#### Task prompt
The response must match the data below exactly, line for line.

#### Input data
Over all directions the highest polar vibration reaches 711 cm⁻¹, against 673 without the field.

#### Error bars

The response was calculated again on the same structure on a mesh of 5×3×1, to see how much rests on the k-points. That run printed:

#### Written response
Over all directions the highest polar vibration reaches 711 cm⁻¹, against 673 without the field.

#### Error bars

The response was calculated again on the same structure on a mesh of 5×3×1, to see how much rests on the k-points. That run printed:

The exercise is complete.